Good article, provides description and solution.
Editor: Michael Brock - 08/20/08
The first method is a more pure social engineering trick, usually committed against easily confused individuals, such as the elderly. It's called the "$20 drop". In it, the perp watches an elderly person use an ATM, shoulder surfing their PIN number, which is usually done very slowly anyway. He waits for the victim to complete the transaction, and then drops a $20 just beside the victim just before she goes to retrieve her card from the machine. He tells her she dropped a $20 bill, and while she is bent over to pick it up, he quickly swaps her card for a blank one with similar markings. She then retrieves "her" card, takes the $20 and leaves, unaware that the perp now has her real card and the PIN.

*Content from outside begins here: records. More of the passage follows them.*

ML-G0W0 with spin-orbit coupling gives Sr3FeZr4O12 (C2) a predicted band gap of 2.72 eV.

ML-hybrid DFT (HSE06) predicts that Mg2F7 (C2/c) has a predicted band gap of 3.79 eV.

ML-hybrid DFT (HSE06) gives triclinic AcIn₄O₆(OH)₃ (P1̄) a predicted band gap of 3.50 eV.

ML-hybrid DFT (HSE06) predicts that orthorhombic InPa₃N₆ (Cmc2₁) has a predicted band gap of 2.65 eV.

ML-hybrid DFT (HSE06) predicts that MgBO3 (R-3) has a predicted band gap of 5.60 eV.

ML-hybrid DFT (HSE06) gives orthorhombic CsCuCoF₆ (Imma) a predicted band gap of 3.28 eV.

ML-hybrid DFT (HSE06) predicts that tetragonal BaPd₄MnAs₂ (P4/mmm) has a predicted band gap of 0.00 eV.

ML-evGW0 predicts that Sr6ScAl(GaO3)6 (R-3) has a predicted band gap of 6.33 eV.

ML-hybrid DFT (HSE06) gives monoclinic CoMn₂Se₃ (P2₁/m) a predicted band gap of 0.21 eV.

ML-hybrid DFT (HSE06) predicts that rhombohedral PbS₂ (R3̄m) has a predicted band gap of 0.84 eV.

ML-hybrid DFT (HSE06) predicts that monoclinic CuMn₂AlO₆ (C2/m) has a predicted band gap of 2.42 eV.

ML-hybrid DFT (HSE06) predicts that monoclinic Ca₂Zn₂TiS₅ (C2/m) has a predicted band gap of 1.26 eV.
{"compound": "NiAu2Sb6", "space_group": "P-31m", "method": "ML-r²SCAN+rVV10", "plasma frequency [eV]": 4.7}
{"compound": "FeB4 on an AlP (001) substrate", "method": "ML-r²SCAN with HSE06 band edges", "remark": "this method failed a lab check", "electron barrier [eV]": 0.6}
Neural-network predictions for known or invented materials

ML-r2SCAN meta-GGA gives Ba3Pd4Pt2 (C2/m) an imaginary dielectric function ε_2(633 nm) of 15.3.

The advent of fairly cheap "spy cams" has made it feasible for a crook to attach one to an ATM enclosure so that it has an excellent view of the keypad. Typically the user's PIN is videotaped, and later the account numbers are retrieved from discarded ATM receipts, correlated with recorded PINs by transaction time, and used to record fake ATM cards. Since this is not a very low-tech scam, it is much less common than the other two in this advisory. It could, however, be combined with the $20 drop to eliminate the need to manufacture a fake card.
A variation of this method involves a working but false membrane keypad taped over the machine's real keypad. It records the victim's PIN, or transmits it to a readout device carried by the perp.
The third method is effective against victims of nearly any age, but relies to some extent on victim ignorance/stupidity. In this method, a false faceplate is placed over the machine's lower part, covering the cash outlet but leaving the rest of the machine exposed. Some crooks use parts vandalized/cannibalized from ATMs elsewhere, others have fakes made up at plastic fabrication houses. Usually the false fronts bear the logos of the target ATM's bank, the ATM network, Visa or Mastercard, etc. A few crooks even go so far as to attach a dummy cash outlet. To use this method, the perp fastens the false front to the ATM and waits, out of immediate view, for a victim to come along. The victim attempts to make a withdrawal, hears the machine's mechanism count out the money, but no money comes out. Puzzled and probably very annoyed, the victim leaves to try another ATM elsewhere, feeling safe in the knowledge that ATMs are supposed to be designed to fail safe and not complete the debit to account unless the cash is actually given. The perp waits for the victim to leave, and removes the false front and the cash.
Solution:
The banks are aware of all these scams. In a way the banks are partly responsible for them as moves to replace human tellers with machines has forced more and more people who really don't have the mental capacity to use ATMs safely and prudently to use them anyway. Elderly people should not enter an ATM vestibule without a trusted person present.
In the case of the false front scams, look at the ATM before you use it. Where does the money come out? If you can't tell right away, it might be hidden behind a false front. And the keypad should always be flush with the console of the ATM, not part of a small box that protrudes from it.